Classical fighter kite flying is surely an aerial martial art – where individual flyers demonstrate and test their flying skills in non-lethal combat between kites. In a kite fight the manual skills of kite control are combined with strategy into attack and defence in the sky – but malice has to be left outside the contest.

In the simplest terms freestyle fighter flying is what we do with a fighter kite in the sky when there is no “opponent” for combat.

Freestyle fighter flying is the intimate and personal process of communicating with the kite in the sky – learning to understand how the kite and the wind communicate with each other, and how the flyer can react and make his intentions known to the kite.

A fighter kite designed and built for combat has to combine speed and control for the flyer to impose his strategy, and to counter the strategy of his opponent. A fighter kite designed and built for freestyle flying does not need the same speed of flight, but it must incorporate agility, stability and instability whenever requested by the flyer. Freestyle flying is all about a constant dialogue between the kite and the flyer – the flyer has to know exactly what the kite is doing and how it is placed to the wind before initiating a control command.

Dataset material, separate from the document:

crystal	space group	system	functional	result
PtCuAl2	#123	-	DFT-PBEsol	C13 159.6 GPa; C33 184.5 GPa; C44 93.21 GPa; Drude plasma energy ħω_p averaged over directions 7.418 eV; basal-plane Drude plasma energy ħω_p 7.169 eV; c-axis Drude plasma frequency 7.892 eV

Fighter kites are light and flexible (they have to be in order to work with single line control) – unlike the larger multi-line precision and trick kites they do not generate enough power to put the flyer in charge of the wind – a fighter kite will not power through the wind, the flyer has to fly with the wind.

Freestyle flying is the constant learning process of exploring the limits of agility and control of the kite – with only one line for communication and control.